Both the National Aeronautics and Space Administration (NASA) and the National Oceanic and Atmospheric Administration (NOAA), both federal agencies, have announced (see their Websites for confirmation) that 2016 was the earth’s hottest year on record. The record was broken in 2014 and eclipsed in 2015. 2016 pushed the limits one notch higher. The above chart – presented by the Washington Post on January 18th – is the clearest statement of what we have done to ourselves by failing to contain the explosion of greenhouse gasses generated by burning carbon: from coal-fired power plants, to clearing fields, emissions from cars and trucks, etc.
The results are everywhere, from the droughts that drove over a million people from their farms in Syria and Iraq – the backbone of regional insurrection – to destabilizing floods in Bangladesh.
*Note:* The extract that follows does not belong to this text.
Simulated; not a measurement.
{"formula": "C6H9BrN2O6P2", "space_group": "P-1", "property": "refractive index and optical absorption", "method": {"name": "r²SCAN+rVV10 by independent particles, moved to HSE06's gap, without excitons, local fields, phonons or spin–orbit coupling", "program": "dft", "known_error": "In our tests on three crystals of molecules or rare-gas atoms the refractive index was 6 to 9% too high, partly because their relaxed cells are denser than the measured ones."}, "notes": ["Local fields, which are strong in a molecule or a molecular ion, would lower the index most along its bonds, and can halve the birefringence, though they hardly changed a carbonate's.", "The onsets rest on HSE06's gap, which is too narrow in such crystals, and leave out excitons, which lower a real edge and so take back much of that error, or reverse it. In our two tests, that gap lay 0.3 and 0.4 eV above the measured edge of absorption.", "Coordinates of k are in the reciprocal axes of the conventional cell.", "The remaining notes are on the crystal's structure and ground state.", "In a crystal of molecules, the gap in r²SCAN+rVV10 was typically 35 to 45% narrower than by G₀W₀ in our tests."], "caution": "Some of these results are doubtful; see the notes after them.", "structure": {"cell": {"a": 7.154, "b": 8.606, "c": 10.332, "alpha": 102.9, "beta": 99.32, "gamma": 111.23}, "sites": [["C", "2i", 0.1469, 0.4027, 0.1972], ["C", "2i", 0.1921, 0.7121, 0.289], ["C", "2i", 0.1971, 0.7208, 0.4274], ["C", "2i", 0.2306, 0.8763, 0.5203], ["C", "2i", 0.2463, 0.0123, 0.3422], ["C", "2i", 0.2549, 0.0243, 0.4774], ["H", "2i", 0.1744, 0.594, 0.0942], ["H", "2i", 0.183, 1.013, 0.9289], ["H", "2i", 0.1759, 0.6067, 0.4609], ["H", "2i", 0.2148, 0.4105, 0.3027], ["H", "2i", 0.2163, 0.852, 0.1516], ["H", "2i", 0.2376, 0.8847, 0.6272], ["H", "2i", 0.262, 0.1169, 0.2974], ["H", "2i", 0.3266, 0.6196, 0.7795], ["H", "2i", 0.3277, 0.4353, 0.9138], ["P", "2i", 0.1317, 0.7418, 0.854], ["P", "2i", 0.2959, 0.3251, 0.0886], ["O", "2i", 0.1542, 0.9213, 0.8358], ["O", "2i", 0.2153, 0.6572, 0.7395], ["O", "2i", 0.2289, 0.7485, 0.995], ["O", "2i", 0.2194, 0.357, 0.9496], ["O", "2i", 0.2346, 0.1346, 0.0712], ["O", "2i", 0.4754, 0.5538, 0.8447], ["N", "2i", 0.1705, 0.5739, 0.1879], ["N", "2i", 0.2169, 0.8599, 0.2535], ["Br", "2i", 0.3098, 0.2394, 0.6059]], "relaxed_in": "r²SCAN+rVV10", "starting_structure": "a measured one from the Crystallography Open Database"}, "values": {"refractive_index_at_long_wavelengths": 1.72, "electronic_permittivity": 2.96, "refractive_index_at_589_nm": 1.76, "refractive_index_at_589_nm_by_polarisation": {"nearly perpendicular to the bc plane": 1.57, "at 23° from c": 1.74, "at 37° from b": 1.95}, "birefringence_at_long_wavelengths": 0.327, "birefringence_at_589_nm": 0.381, "abbe_number": 22, "onset_of_direct_absorption_at_1_per_μm_eV": 3.75, "onset_above_band_gap_eV": 0.04, "onset_of_direct_absorption_at_10_per_μm_eV": 3.79, "direct_absorption_at_589_nm_per_μm": 0, "efficiency_of_an_ideal_solar_cell_0.5_μm_thick_by_direct_absorption_percent": 0.4}, "ground_state": {"method": "r²SCAN+rVV10", "program": "dft", "energy_above_hull_meV_per_atom": 213, "magnetic_order": "none"}, "notes_on_the_results": {"notes": ["Every transition is moved up by 0.82 eV, which makes the least direct gap 3.75 eV, as in HSE06. The band gap in HSE06 is 3.70 eV, and without phonons nothing is absorbed between the two.", "The transition across r²SCAN+rVV10's least direct gap, at a point near k = (0.11, 0.48, −0.32), is weak: its Kane energy 2|p|²/m is 0.15 eV, as a mean over polarisations. The first transition at that point whose mean Kane energy is 1 eV or more lies 1.16 eV higher. But absorption is strong just above that gap, so the transition across the least direct gap doesn't describe the edge.", "Some polarisation reaches 1 per μm at 3.75 eV, but from 4.32 to 4.84 eV none does, and only at 4.98 eV do they all. The first polarisation lies perpendicular to the ac plane and the last at 54° from c, 49° apart. In between, the strongest absorption falls back to 0.00 per μm, at 4.45 eV.", "Up to 11 eV, the mean ε₂, smoothed by 0.1 eV, has 5 peaks, of which the lowest in energy and the most prominent are 1.6 at 3.9 eV, 3.5 at 5.0 eV, 1.6 at 7.8 eV and 3.6 at 10.2 eV.", "A weaker band lies below the main absorption, and the onset at 1 per μm may be either's."]}, "run_times": {"this_property": ["HSE06 single point with band energies (52 atoms, 24 k-points, bands at 5 k-points): 56 s on 32 vCPUs (Intel Xeon).", "r²SCAN+rVV10 single point with independent-particle optics (52 atoms, 40 k-points, 227 bands, k·p interpolation between the k-points): 87 s on 16 vCPUs (Intel Xeon).", "r²SCAN+rVV10 single point with independent-particle optics (52 atoms, 40 k-points, 1 k-point for the optics, 75 empty bands): 40 s on 16 vCPUs (Intel Xeon).", "Together these used 64 vCPU-minutes."]}}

We have witnessed massive waves of environmental migrants (who have morphed into political refugees as their government refuse to help them).
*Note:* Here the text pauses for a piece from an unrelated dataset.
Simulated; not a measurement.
{"formula": "MnTe2S6", "space_group": "C2/m", "property": "relaxed structure and formation energy", "method": {"name": "r²SCAN+rVV10", "program": "dft", "known_error": "On crystals of molecules or chains in our tests, it missed measured formation enthalpies by 0.07 eV per atom and volumes by 3% on average. Its competing phases and elements may have used any of our builds. Put on one zero, their energies agreed within 0.13 meV per atom in nine of ten, but about one magnetic run in fifty ended in another state."}, "notes": ["The values with spin–orbit coupling rest on a further run, with no atom moved and the spins started along c. All the others leave it out.", "The hull is built from a list of measured and predicted phases of these elements, in the same method. Most of those were relaxed by a learned potential and then loosely by DFT, which in a few left the potential's cell as it was.", "In our tests the cohesive energies of 22 transition metals missed by 0.4 eV per atom on average, and a compound carries its elements' errors in proportion.", "A label such as S1 counts that element's sites, in the structure's order.", "Our list of phases has no other structure of this formula, so none was compared.", "Its gap is called direct or indirect in the zone of the magnetic cell, which is twice as large as the crystal's primitive cell and folds its bands.", "r²SCAN+rVV10 can choose the wrong magnetic order, or give one to a crystal that really has none."], "caution": "Some of these results are doubtful; see the notes after them.", "values": {"formation_energy_eV_per_atom": -0.186, "energy_above_hull_meV_per_atom": 81, "cohesive_energy_eV_per_atom": 3.18, "band_gap_eV": 0.14, "gap_is_direct": false, "least_direct_gap_eV": 0.39, "density_g_per_cm3": 4.04, "volume_Å3_per_atom": 22.94, "magnetic_order": "antiferromagnetic", "kind_of_order_is_decided_in_this_method": true, "net_moment_μB_per_formula_unit": 0.0, "formation_energy_with_spin_orbit_eV_per_atom": -0.177, "band_gap_with_spin_orbit_eV": 0.13, "dimensions_of_bonding": 1, "is_polar": false, "nearest_neighbours_Å": {"Mn–S": 2.3, "Te–S": 2.51}, "neighbours": {"Mn": "6 S (2 at 2.30 and 4 at 2.41 Å) [MnS₆ octahedron, angles 83 to 97°]", "Te": "6 S (5 at 2.51 to 2.68 and 1 at 3.02 Å)", "S1": "1 Mn at 2.30 Å and 2 Te at 2.68 Å", "S2": "3 Te (2 at 2.58 and 1 at 3.02 Å, the nearest two 89° apart)", "S3": "2 Mn at 2.41 Å and 1 Te at 2.51 Å"}, "shortest_distances_of_other_pairs_Å": {"Mn–Mn": 3.62}, "lowest_mixture_of_other_formulas": [{"formula": "S", "share_of_atoms": 0.444}, {"formula": "MnS2", "space_group": "P-3m1", "share_of_atoms": 0.333, "formation_energy_eV_per_atom": -0.8, "structure_is_by_analogy": true}, {"formula": "Te", "share_of_atoms": 0.222}], "energy_above_that_mixture_meV_per_atom": 81}, "structure": {"cell": {"a": 11.765, "b": 3.617, "c": 10.646, "beta": 114.26}, "sites": [["Mn", "2a", 0, 0, 0], ["Te", "4i", 0.3439, 0, 0.6807], ["S", "4i", 0.0247, 0, 0.7966], ["S", "4i", 0.3275, 0, 0.3898], ["S", "4i", 0.3525, 0, 0.9205]], "relaxed_in": "r²SCAN+rVV10", "before_relaxation": {"source": "a calculated one from the Alexandria database", "space_group": "C2/m", "cell": {"a": 13.308, "b": 3.646, "c": 11.345, "beta": 120.34}, "sites": [["Mn", "2a", 0, 0, 0], ["Te", "4i", 0.3445, 0, 0.6804], ["S", "4i", 0.015, 0, 0.806], ["S", "4i", 0.3165, 0, 0.4015], ["S", "4i", 0.3626, 0, 0.9131]]}}, "notes_on_the_results": {"notes": ["DFT reaches this structure both by itself and after a learned potential has taken the relaxation's first steps. No distortion of lower symmetry was looked for, except any that an order of spins or orbitals brings, so the crystal may be unstable against one.", "Through its 6 S, Mn shares edges with 2 Mn and 4 Te. Through its 6 S, Te shares edges with 2 Mn and 4 Te.", "The strongest bonds, judged by their lengths, form chains, and the shortest contact between those is Te–S at 3.02 Å.", "The formation energy is relative to antiferromagnetic δ-Mn (lower in r²SCAN+rVV10 than its usual form), trigonal Te and orthorhombic S₈.", "Spin–orbit coupling changes the gap by at most a third, and on average narrows the direct gaps by under a third of the least one, so the bands are taken not to be inverted by it.", "Calculated moments can open a gap as narrow as this crystal's in one that is really a metal, as r²SCAN's do in TaSe₂, though a real gap may also be wider."]}, "run_times": {"relaxation_and_ground_state": ["The learned potential PET-OMat, first guess at the structure, which DFT may not use (9 atoms): 8 s on 4 vCPUs (AMD EPYC).", "r²SCAN+rVV10 single point, 3 runs (9 atoms): from 7 s (40 k-points, spin-polarised) to 10 s (180 k-points, light settings) on 4 vCPUs (AMD EPYC), summing to 24 s.", "r²SCAN+rVV10 single point, 18 runs (spin-polarised): from 5 s (9 atoms, 180 k-points, light settings) to 55 s (36 atoms, 72 k-points, light settings) on 16 vCPUs, summing to 4.0 min.", "r²SCAN+rVV10 relaxation, 8 runs (spin-polarised): from 8 s (9 atoms, 54 k-points, 2 steps) to 42 s (18 atoms, 294 k-points, 6 steps) on 16 vCPUs (AMD EPYC), summing to 2.4 min.", "r²SCAN+rVV10 single point with band energies, 4 runs (18 atoms, spin-polarised): from 9 s (40 k-points, bands at 13 k-points) to 49 s (294 k-points, bands at 106 k-points) on 16 vCPUs, summing to 2.0 min.", "r²SCAN+rVV10+SOC single point with band energies, 2 runs (18 atoms, 40 k-points): 31 s (bands at 13 k-points) and 37 s (with a search for the band edges over many further k-points) on 16 vCPUs (AMD EPYC).", "Together these used 2.6 vCPU-hours."]}}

Even here in the U.S., from the storm surges that threaten to engulf southern Florida or the decimation/erosion of the sea-breaks from the North Carolina Outer Banks, harsh winters from the Polar Express (as warmer Arctic air pushes cold fronts south), environmental costs are rising rapidly into the “unaffordable.” We are looking at potential of trillions of dollars of hard costs that the United States alone will face. Not in 50 or 100 years. They’ve already started and are growing by the day. Now.
But we are withdrawing from the Paris Accords, which most of the rest of the earth has already accepted (even China and India), intended to bring global carbon emissions under control. Man-induced global warming, it seems, is officially a hoax to the Trump administration, an evil Chinese plot to have us “waste” money on environmental controls to make us even less competitive with their manufacturing capacity. Think Beijing is happy about their air quality, then?
The new administration tells us that business cannot be restrained by environmental regulations, and pollution is simply a product of an economically-growing capitalist nation. Really? Companies get to use up and destroy public assets for free? Interesting perspective. Unpotable Flnt drinking water is just part of the necessary burden the locals must bear to allow business to make more money? But if you say climate change is a natural phenomenon, well, you don’t even have to try to fix it. But there are had costs we face from ignoring the problem, even now.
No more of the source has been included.